The following gives a quick overview of C concepts most relevant to Project 2.
We recommend you familiarize yourself with other detailed C resources. Some great examples are:
Function declarations include a function's name, the type of the data it returns, and its arguments.
void hello() // This function's return type is "void", meaning it returns nothing.
int add(int a, int b) // This function returns an integer, and takes in two integers a and b.
char *gets(char *s) // This function returns a char pointer, and takes in one as an arg.
Function definitions provides the actual body of a declared function.
void hello(){
printf("Goodbye!");
return; // Returns nothing; it's void!
}
int add(int a, int b) {
int c = a + b;
return c; // Returns a single integer.
}
Function calls are how one function invokes another. To be successful, the caller function must properly set up the callee's arguments. For example, suppose our callee's definintion is void callee(int a):
void caller(){
int x = 4440;
void callee(); // Will fail; missing the callee's argument!
void callee(x); // Works!
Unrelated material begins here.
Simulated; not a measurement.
{"formula": "LiAlO2", "space_group": "P4_12_12", "property": "relaxed structure and ground state", "method": {"name": "PBEsol", "program": "dft", "in_general": "The crystal is relaxed with density functional theory in a plane-wave PAW code, using PBEsol, a GGA functional, with spin. DFT starts from a learned potential's guess (PET-MAD or PET-OMat) where that lies near the starting structure, and from the starting structure too where the guess goes far. A few collinear magnetic orders are tried wherever a moment survives, and the relaxation keeps the starting symmetry unless such an order lowers it. All this is at 0 K, for perfectly ordered crystals, without zero-point energy, spin–orbit coupling, a Hubbard U or long-range dispersion forces."}, "values": {"volume_Å3_per_atom": 10.46, "density_g_per_cm3": 2.62, "formation_energy_eV_per_atom": -2.751, "band_gap_eV": 4.63, "least_direct_gap_eV": 4.63, "magnetic_order": "none"}, "structure": {"cell": {"a": 5.171, "c": 6.258}, "sites": [["Li", "4a", 0.1864, 0.1864, 0], ["Al", "4a", 0.8242, 0.8242, 0], ["O", "8b", 0.1651, 0.7926, 0.9794]], "relaxed_in": "PBEsol", "starting_structure": "a measured one from the Crystallography Open Database", "before_relaxation": {"space_group": "P4_12_12", "cell": {"a": 5.159, "c": 6.27}, "sites": [["Li", "4a", 0.1864, 0.1864, 0], ["Al", "4a", 0.8261, 0.8261, 0], ["O", "8b", 0.1631, 0.7903, 0.9774]]}}, "measured": ["Measured at 345 K: a = 5.159 Å and c = 6.270 Å (Wiedemann et al., Chemistry of Materials, 2016; COD 4002659). The relaxed volume is 0.3% larger. In the measured cell, the relaxed fractional coordinates put every atom within 0.02 Å of its measured place."], "notes_on_the_results": {"notes": ["Relaxed LiAlO₂: space group P4_12_12, 16 atoms in the primitive cell, 10.46 Å³ per atom, 2.62 g/cm³", "Neighbours: Li has 4 O (2 at 1.94 and 2 at 2.04 Å) [LiO₄, with angles of 84, 111 and 123°]. Al has 4 O (2 at 1.76 and 2 at 1.77 Å) [AlO₄ tetrahedron, angles 101 to 112°]. O has 2 Al at 1.76 and 1.77 Å and 2 Li at 1.94 and 2.04 Å. The shortest Li–Al distance is 2.65 Å, Li–Li 3.09 Å and Al–Al 3.12 Å.", "Formation energy: −2.751 eV per atom, from bcc Li (space group Im-3m), fcc Al (space group Fm-3m) and O₂ molecules.", "Magnetism: no moments survive from a start with parallel spins.", "Band gap (PBEsol): 4.63 eV, direct, at Γ."]}, "run_times": {"this_calculation": ["PBEsol single point, 2 runs (16 atoms): 13 s (64 k-points, spin-polarised) and 15 s (216 k-points) on 4 vCPUs (Intel Xeon).", "PBEsol relaxation (16 atoms, 64 k-points, 6 steps): 16 s on 4 vCPUs (Intel Xeon).", "PBEsol single point with band energies, 2 runs (16 atoms, 64 k-points): 4 s (bands at 3 k-points) and 22 s (bands at 58 k-points) on 4 vCPUs.", "Together these used 4.7 vCPU-minutes."]}}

We've passed-in the expected arg.
}
The following statically allocates a stack buffer with name name to hold nmemb objects of type type: type name[nmemb]. Note that buffer's total size is based on the number and size of the data type~
char foo[100] // Allocates a 100-byte character buffer foo.
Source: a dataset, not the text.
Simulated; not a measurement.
{"material": "amorphous B₀.₆La₀.₄O₀.₉₁N₀.₃₉ on monolayer WSe₂", "family": "amorphous insulators on monolayer channels", "design": {"channel": "WSe2", "host": "B", "guest": "La", "share": 0.4, "nitrogen": 0.3}, "what": "one periodic stack of amorphous B₀.₆La₀.₄O₀.₉₁N₀.₃₉ and monolayer WSe₂, with two interfaces", "formula": "La24W12B36H8N24O58Se24", "method": "A stack is periodic, with one perfect trigonal prismatic sheet of 12 formula units between the two faces of a film of the insulator. The film was melted and quenched alone by the learned potential PET-MAD, with every mass set to 25 u, and four hydrogens on each face, which extra anions balance (two H₂O in an oxide). Restraints kept it within 21 Å, the anions apart, and each hydrogen on an anion near its face. That potential, with D3's dispersion, laid the sheet on the film and set the stack's height. Then r²SCAN+rVV10 relaxed its atoms for up to about eight steps at Γ, and r²SCAN at one other k-point lined up the sheet and the film's middle by the potentials at their atoms. The insulator's edges are medians over 6 cells of the glass alone, which PET-MAD quenched and r²SCAN relaxed. They are from PBE0 with 1/ε∞ of exact exchange, in one snapshot of PET-MAD's zero-point and 300 K vibrations. The sheet is cut from the 2H crystal, as r²SCAN+rVV10 relaxes that. Its edges are the free sheet's in HSE06, each moved as spin–orbit coupling moves r²SCAN's. The code is our DFT code, but for the crystal, the spin–orbit shifts and the glass's ε∞, which are VASP's.", "check_against_measurements": {"summary": "This method failed its check, against 20 barriers for holes by photoemission on MoS₂ and WS₂ of one or more layers. A change of insulator was 1.31 eV off (root mean square), where 0.5 was allowed and predicting no change gives 1.28. The values were 1.0 eV off, and the worst, one each of TiO₂ and ZnO, 2.5 eV. Three changes of channel on silica were 0.95 eV off, against 0.57. Six conduction edges by internal photoemission were from 0.4 eV too low to 1.4 eV too high. These figures are from before hydrogen was tethered to the anions in the melt. The channel's gap, which the barrier for electrons subtracts, is unchecked, as are the density, the permittivity and the bonds.", "properties": {}}, "caveats": ["The barriers rest on the dipoles of the film's faces, which the potential and the assumed amount of hydrogen set, and the standard errors leave that out. The potential feels no long-range field, and nothing keeps a film unpolarised. So a stack's barriers are for the film's middle, between faces whose own can differ by 2 eV. An insulator that is grown on a sheet may meet it quite differently, and its screening of the sheet's gap isn't included.", "A stack has a gap if r²SCAN gives it over 0.3 eV at its one k-point. The others are averaged in, and the mean is unsound if they are the majority.", "By our own rule, a cell is partly crystallised if its cations' strongest Bragg peak is over half a perfect crystal's. Glassy ones have 0.15 to 0.4 of it, and some lie between.", "The hybrid's gaps of these glasses can miss those of real films by about 2 eV either way. Silica's is 9.9 eV against a measured 8.9 (Afanas'ev and Stesmans, 2000).", "The quick quench leaves defects in some films, such as molecules of water, or silicon with under four anions."], "this_stack": {"electron_barrier_ev": 2.288, "hole_barrier_ev": 0.991, "r2scan_gap_at_one_k_point_ev": 1.435}, "mean_of_all_stacks": {"electron_barrier_ev": 2.305, "hole_barrier_ev": 0.961, "percent_with_a_gap": 100.0}, "partly_crystallised": false, "strongest_bragg_peak_of_the_cations": 0.162, "closest_pair_across_without_hydrogen": {"atoms": "Se–B", "angstrom": 3.29}, "hydrogens_on_no_anion": 0, "oxygens_with_two_or_more_hydrogens": 1, "quench_ps": 14.7, "structure_from_learned_potential": {"lattice_angstrom": [[11.424, 0.0, 0.0], [-5.712, 9.894, 0.0], [0.0, 0.0, 27.627]], "sites_fractional": [["W", 0.1777, 0.6748, 0.0627], ["Se", 0.8443, 0.3421, 0.0028], ["Se", 0.8434, 0.3423, 0.1235], ["W", 0.3445, 0.0096, 0.0628], ["Se", 0.0104, 0.6752, 0.003], ["Se", 0.01, 0.674, 0.1228], ["W", 0.1762, 0.1743, 0.0637], ["Se", 0.8443, 0.8421, 0.003], ["Se", 0.844, 0.8419, 0.1238], ["W", 0.3434, 0.5092, 0.0637], ["Se", 0.0102, 0.1753, 0.0037], ["Se", 0.0102, 0.1754, 0.1236], ["W", 0.5124, 0.8433, 0.0628], ["Se", 0.1774, 0.508, 0.0029], ["Se", 0.1772, 0.5095, 0.1235], ["W", 0.5108, 0.3415, 0.0632], ["Se", 0.1765, 0.0078, 0.0035], ["Se", 0.1775, 0.0079, 0.1236], ["W", 0.6781, 0.676, 0.0634], ["Se", 0.3435, 0.3419, 0.0037], ["Se", 0.3435, 0.3415, 0.1237], ["W", 0.8442, 0.0083, 0.0635], ["Se", 0.511, 0.6755, 0.0039], ["Se", 0.5109, 0.6764, 0.1235], ["W", 0.6775, 0.1759, 0.063], ["Se", 0.3447, 0.8424, 0.0026], ["Se", 0.3461, 0.8433, 0.1219], ["W", 0.8432, 0.5078, 0.0629], ["Se", 0.5109, 0.1759, 0.0027], ["Se", 0.5104, 0.1748, 0.1233], ["W", 0.0099, 0.8418, 0.0634], ["Se", 0.6769, 0.5088, 0.0029], ["Se", 0.6763, 0.5078, 0.1227], ["W", 0.0106, 0.3426, 0.0635], ["Se", 0.6791, 0.0097, 0.0029], ["Se", 0.6776, 0.0094, 0.1234], ["N", 0.6553, 0.0381, 0.6903], ["O", 0.3072, 0.2705, 0.5604], ["La", 0.0008, 0.579, 0.2644], ["La", 0.0563, 0.3946, 0.3647], ["O", 0.7183, 0.3772, 0.8089], ["B", 0.9014, 0.5572, 0.7279], ["O", 0.0297, 0.649, 0.746], ["B", 0.7195, 0.344, 0.5213], ["N", 0.4608, 0.9471, 0.4458], ["O", 0.3554, 0.3671, 0.7283], ["O", 0.3621, 0.5767, 0.7155], ["La", 0.3102, 0.3012, 0.2664], ["N", 0.2645, 0.6011, 0.3221], ["B", 0.3379, 0.8218, 0.4589], ["N", 0.7743, 0.3291, 0.5677], ["La", 0.8298, 0.8964, 0.5812], ["N", 0.8653, 0.4231, 0.7116], ["B", 0.0812, 0.3144, 0.4801], ["O", 0.0667, 0.4797, 0.6655], ["B", 0.6704, 0.5219, 0.2402], ["B", 0.1959, 0.4408, 0.8075], ["O", 0.668, 0.9737, 0.8079], ["B", 0.0746, 0.8368, 0.6457], ["O", 0.3483, 0.1473, 0.8271], ["B", 0.4987, 0.6747, 0.4263], ["O", 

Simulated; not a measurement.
{"formula": "Sr3Pr2UP6", "space_group": "C2/m", "property": "relaxed structure and formation energy", "method": {"name": "r²SCAN+rVV10", "program": "our DFT code", "known_error": "On compounds of Pa to Cm in our tests, with or without rVV10, it missed over 50 measured formation enthalpies by 0.07 to 0.08 eV per atom and 147 volumes by 2.2% on average. Its competing phases and elements may have used any of our builds. Put on one zero, their energies agreed within 0.13 meV per atom in nine of ten, but about one magnetic run in fifty ended in another state."}, "notes": ["A learned potential took the relaxation's first steps, and DFT finished it. No distortion of lower symmetry was looked for, except any that an order of spins or orbitals brings, so the crystal may be unstable against one.", "The values with spin–orbit coupling rest on a further run, with no atom moved. All the others leave it out. With Pa to Cm we haven't tested the coupling's effect on the formation energy against measurement, and it can differ much between functionals and between programs.", "The hull is built from a list of measured and predicted phases of these elements, in the same method. Most of those were relaxed by a learned potential and then loosely by DFT, which in a few left the potential's cell as it was.", "A label such as Sr1 counts that element's sites, in the structure's order.", "Our list of phases has no other structure of this formula, so none was compared.", "Pr is calculated as trivalent, with its 4f electrons held in the core, so their moment and levels are left out. Its PAW file is pslibrary's, regenerated with an added f projector that was set by agreement with VASP.", "Holding 4f in the core leaves false steps in formation energy from one lanthanide to the next. The energy above the hull mostly cancels these steps. A frozen 4f shell overstates the lanthanides' contraction. In our r²SCAN tests against measured cells, insulators' volumes were typically 2% too large with Pr or Nd and 1 to 2% too small with Dy to Tm, against 0.5% too large with Y, La or Lu.", "Uranium has no stable isotope, so this crystal is radioactive.", "In our tests on compounds of Th, Pa and U, spin–orbit coupling's change in the formation energy was up to 0.08 eV per atom more positive in VASP than in our DFT code.", "With spin–orbit coupling a gap in r²SCAN+rVV10 is usually too narrow, so it needn't be nearer the real one than the gap without.", "Its values with spin–orbit coupling are our DFT code's without it, plus the changes that VASP finds in r²SCAN, since our DFT code can't add it with our PAW files that hold 4f electrons in the core."], "caution": "Some of these results are doubtful; see the notes after them.", "structure": {"cell": {"a": 7.276, "b": 12.592, "c": 7.379, "beta": 109.28}, "sites": [["Sr", "2a", 0, 0, 0], ["Sr", "4g", 0, 0.3292, 0], ["Pr", "4h", 0, 0.166, 0.5], ["U", "2d", 0, 0.5, 0.5], ["P", "4i", 0.2679, 0, 0.7199], ["P", "8j", 0.2276, 0.3459, 0.7216]], "relaxed_in": "r²SCAN+rVV10", "before_relaxation": {"source": "a calculated one from the Alexandria database", "space_group": "C2/m", "cell": {"a": 7.303, "b": 12.645, "c": 7.403, "beta": 109.32}, "sites": [["Sr", "2a", 0, 0, 0], ["Sr", "4g", 0, 0.3295, 0], ["Pr", "4h", 0, 0.1662, 0.5], ["U", "2d", 0, 0.5, 0.5], ["P", "4i", 0.2669, 0, 0.7182], ["P", "8j", 0.2272, 0.3458, 0.7201]]}}, "values": {"formation_energy_eV_per_atom": -1.425, "energy_above_hull_meV_per_atom": 32, "band_gap_eV": 0.72, "gap_is_direct": true, "least_direct_gap_eV": 0.72, "density_g_per_cm3": 5.04, "volume_Å3_per_atom": 26.59, "magnetic_order_without_4f_moments": "none", "formation_energy_with_spin_orbit_eV_per_atom": -1.422, "band_gap_with_spin_orbit_eV": 0.61, "least_direct_gap_with_spin_orbit_eV": 0.61, "dimensions_of_bonding": 3, "is_polar": false, "nearest_neighbours_Å": {"U–P": 2.7, "Pr–P": 2.95, "Sr–P": 3.04}, "neighbours": {"Sr1": "6 P (4 at 3.04 and 2 at 3.28 Å) [SrP₆ octahedron, angles 79 to 101°]", "Sr2": "6 P (2 at 3.04, 2 at 3.07 and 2 at 3.21 Å) [SrP₆ octahedron, angles 78 to 97°]", "Pr": "6 P (2 at 2.95 and 4 at 2.96 Å) [PrP₆ octahedron, angles 80 to 96°]", "U": "6 P (2 at 2.70 and 4 at 2.72 Å) [UP₆ octahedron]", "P1": "1 U at 2.70 Å, 2 Pr at 2.95 Å and 3 Sr (2 at 3.07 and 1 at 3.28 Å)", "P2": "1 U at 2.72 Å, 2 Pr at 2.96 Å and 3 Sr (2 at 3.04 and 1 at 3.21 Å)"}, "lowest_mixture_of_other_formulas": [{"formula": "Sr2UP3", "space_group": "C2/m", "share_of_atoms": 0.5, "formation_energy_eV_per_atom": -1.316, "structure_is_from": "Alexandria"}, {"formula": "PrP", "space_group": "Fm-3m", "share_of_atoms": 0.333, "formation_energy_eV_per_atom": -1.769, "structure_is_from": "the Materials Project"}, {"formula": "SrP", "space_group": "P-62m", "share_of_atoms": 0.167, "formation_energy_eV_per_atom": -1.258, "structure_is_from": "the Materials Project"}], "energy_above_that_mixture_meV_per_atom": 32}, "notes_on_the_results": {"notes": ["Through its 6 P, each Sr shares edges with 6 Sr, 4 Pr and 2 U, and corners with 4 Pr and 2 U. Through its 6 P, Pr shares edges with 6 Sr, 3 Pr and 3 U, and corners with 6 Sr. Through its 6 P, U shares edges with 6 Sr and 6 Pr, and corners with 6 Sr.", "The formation energy is relative to fcc Sr (ferromagnetic in r²SCAN+rVV10, unlike the real metal; the moments lower that metal by about 8 meV per Sr atom), double hcp Pr, α-U and black P (measured enthalpies usually start from red P or else from white P, which lies higher).", "No moments survive from a start with parallel spins.", "The band gap is direct, at the zone-boundary point k = (0, 1, 0.5). The conduction bands are as low at a point near k = (0.65, 0, −0.33), to within 0.01 eV. Here k is in the reciprocal axes of the conventional cell.", "In VASP's r²SCAN, the gap with spin–orbit coupling is 0.62 eV, against 0.74 eV without it. Spin–orbit coupling changes the gap by at most a third, and on average narrows the direct gaps by under a third of the least one, so the bands are taken not to be inverted by it. Its band edges weren't searched for again with spin–orbit coupling, so its gap with that may be too wide.", "At its size, the gap in r²SCAN+rVV10 is typically 20 to 40% too narrow, by our tests, and can be under half the real one."]}, "run_times": {"relaxation_and_ground_state": ["The learned potential PET-OMat, first guess at the structure, which DFT may not use (12 atoms): 5 s on 4 vCPUs (AMD EPYC).", "Our DFT code, r²SCAN+rVV10 single point (12 atoms, 32 k-points, spin-polarised): 32 s on 4 vCPUs (Intel Xeon).", "Our DFT code, r²SCAN+rVV10 single point, 2 runs (12 atoms): 15 s (192 k-points) and 15 s (5×5×5 k-mesh) on 16 vCPUs (Intel Xeon).", "Our DFT code, r²SCAN+rVV10 relaxation (12 atoms, 63 k-points, 5 steps): 64 s on 16 vCPUs (Intel Xeon).", "Our DFT code, r²SCAN+rVV10 single point with band energies, 3 runs (12 atoms, 84 k-points): from 9 s (bands at 10 k-points) to 19 s (bands at 131 k-points) on 16 vCPUs (Intel Xeon), summing to 44 s."]}}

// Characters are just one byte in size!
int bar[100] // Allocates a 400-byte integer buffer bar.
// Recall that integers are 4 bytes large!
In Project 2, you'll see function void *alloca(size_t size) used to allocate stack buffers of variable sizes (i.e., dependent on argument size).
int *buf = alloca(sizeof(int) * x); // Allocates a buffer that can fit x integers.
// Ints are 4 bytes large, so we get a (4*x) byte buf!
Pointers are variables whose values are the memory address of another variable of the same data type. Pointers are created with the * operator (e.g., int *ptr = &var):
int course = 4440; // Variable 'course' is an integer with the value 4440.
int *ptr = &course; // Pointer ptr now points to course's memory address!
Pointer dereferencing allows you to update or reference the value pointed to by a pointer variable. We'll again use the * dereference operator accordingly:
int x = 4440; // Variable x is an integer with value 4440.
int *ptr = &x; // Pointer ptr points to x's memory address!
*ptr = 5963 // The memory slot that ptr points to now contains 5963!
gets(): Get StringDefinition: char *gets(char *s).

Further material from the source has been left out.